POSTED: 1 December 2018
A wonderful couple of weeks disappeared quickly and it was time to head south to Brisbane. The Queensland capital shares its name with the Brisbane River that winds through the heart of the city. It’s an easy going place where green spaces, an artificial beach and historic buildings are woven into a modern urban landscape. There is a vibrant arts and sporting scene and when you add the temperate sub-tropical climate you have a few reasons why it has since become my home.
City Cat ferry, Brisbane River
The jewel in the Brisbane city crown is the lovely strip of lawns, rainforest and cultural attractions along the southern bank of the river.

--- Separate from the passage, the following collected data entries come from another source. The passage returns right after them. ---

Computed values

Compound & Symmetry & Method & Magnetic moment per atom [μB/atom] \\
\hline
potassium lithium plutonium oxide (KLiPuO$_3$) & P2$_1$/m, No. 11 & r2SCAN+U & 0.67 \\
Cr-Ni-Rh compound CrNi$_6$Rh$_2$ & C2/m, No. 12 & r2SCAN meta-GGA & 0.29 \\
potassium plutonium bromide (K$_2$PuBr$_6$) & C2/m, No. 12 & r2SCAN+rVV10 & 0.44 \\
Y-Mg-Fe compound YMg$_{14}$Fe & Amm2, No. 38 & r2SCAN meta-GGA & 0.15 \\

DFT results

Compound  Symmetry  Case  Theory  Result
Ni2PdSn4  C2/m  -  HISS  volume per atom 18.7 Å^3/atom
RuRh3  P63/mmc  (0001) surface, 8.6 Å film  SG4  N(E) within ~0.2 eV of E_F 1.481 states/eV per atom
InPd3  Pm-3m  -  PET-OMAD-S (machine-learned potential)  shear modulus (VRH average) 42.73 GPa; aggregate Young's modulus Y (VRH) 117.5 GPa; stiffness matrix element C11 183.4 GPa; stiffness matrix element C12 143.3 GPa; stiffness matrix element C44 70.48 GPa; polycrystalline Poisson's ratio ν (Hill average) 0.375
RhHfSi(0 0 1) surface  Pnma  film 11.1 angstroms in thickness  r²SCAN+SOC  N(E) within ~0.2 eV of E_F 0.738 states/eV per atom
Computed values

monoclinic SSeSn<sub>2</sub> (No. 11), two-dimensional crystal, 1 layer thick by PBE0@PBE => calculated minimum direct band gap 2.042 eV
tetragonal CoRuSi<sub>2</sub> (No. 123) by DFT (PBEsol) (remark: without LO-TO splitting) => top zone-centre optical mode 468 cm^-1
orthorhombic PbS<sub>3</sub>Zr (No. 62), (010)-oriented surface, 7.4 Å thick by DFT (PBEsol) => ionization potential (IP) 5.91 eV
tetragonal As<sub>5</sub>Ga<sub>4</sub>In (No. 82) by PET-MAD-S 1.6+D3(BJ) (machine-learned potential) => min. optical phonon freq. at Γ (imag. as negative) 79.44 cm^-1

Computed values

## Al$_3$ScC$_3$ (R3m)
r²SCAN+rVV10 results
calculated band-gap energy: 0.8 eV

## VFeP (F-43m)
HSE06 results
calculated band-gap energy: 1.4 eV

## TiNd$_2$O$_2$N$_2$ (P4$_2$/ncm), ISPIN = 1
r2SCAN results
remark: 4f levels left out
calculated band-gap energy: 0.7 eV

## BiRbF$_6$ (R-3)
r2SCAN results
calculated band-gap energy: 3.9 eV

## SnHgDy$_2$ (Fm-3m)
r2SCAN results
remark: 4f levels left out
calculated band-gap energy: 0.0 eV

## SrRaSb (I4/mmm)
r²SCAN+rVV10 results
calculated band-gap energy: 0.0 eV

## RuGe (Pm-3m)
r2SCAN results
calculated band-gap energy: 0.0 eV
expt.: RuGe (B20 cubic, P213): band gap = 0.15 eV (ceramic, electrical resistivity)

## KMgH3 (Pm-3m)
HSE06 results
calculated band-gap energy: 3.5 eV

MACE-MPA-0 (machine-learned potential) predicts that Pd₅Hf (Cmmm) has a formation energy per atom of -0.6 eV atom⁻¹.
r2SCAN+SOC gives CdAg₂Se₄ (I4₁/a) a formation energy per atom of -0.1 eV atom⁻¹.
r²SCAN gives Ru₂CO (R3m) a formation energy per atom of 0.1 eV atom⁻¹.
r2SCAN+rVV10 gives Mn2IrGe (P4/mmm) a formation energy per atom of -0.3 eV atom⁻¹.
MACE-MPA-0 (machine-learned potential) gives Cd2Zn3SSe4 (R3m) a formation energy per atom of -0.7 eV atom⁻¹.
r²SCAN predicts that SnGa₂In (P4/mmm) has a formation energy per atom of 0.2 eV atom⁻¹.
PBEsol gives NiWB (Cmcm) a formation energy per atom of -0.3 eV atom⁻¹.
r2SCAN+D3(BJ) predicts that CaHe₂TiF₆ (Fm3̄m) has a formation energy per atom of -3.1 eV atom⁻¹.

Southbank Parklands is a remnant of the World Expo in 1988 and there has recently been a 60m sightseeing wheel added. Southbank is bordered at one end by the Cultural Centre which is a sprawling area including the State Library, Performing Arts Centre, Queensland Museum and Art Gallery. On the other end is the Maritime Museum and I’ve taken time to visit all these fine attractions.
Lagoon and beach at Southbank
The landmark across the river is the lavish old Treasury Building that is now the city’s casino. It marks the beginning of the Queen St pedestrian mall and a CBD where all the streets running north-south are English queens and those running east- west are kings. Brisbane has two botanical gardens, one of which is beside the river in the city and the other a short drive away at the base of Mount Coot-tha. There is a superb lookout on top of the mountain that offers views of the city and out to the Moreton Bay islands.
Cycle pathway around Kangaroo Point
Several significant bridges cross the Brisbane River but the most iconic of them is the Story Bridge which has recently celebrated its 75th birthday. Although I’ve crossed the bridge numerous times, I’ve never done the adventure climb that ascends to its highest points 80 metres above the river. There is a large network of cycle paths in the city including scenic routes that follow the river but there’s nothing quite like actually getting out on the water. Aside from the cruise boats, there is a large fleet of city ferries gliding the river every day so no excuses!
The iconic Brisbane City Hall
The icon of Brisbane is the attractive 1930’s sandstone City Hall that proudly overlooks King George Square. It was closed to the public for a number of years because it required extensive restoration but it is now reopened with a magnificent interior. The observation platform up in the bell tower offers brilliant city views and tucked away in the same building is the Museum of Brisbane which showcases the history and cultural landscape of the city. A very short walk away is one of the world’s largest subtropical urban gardens, the lovely Roma St Parklands.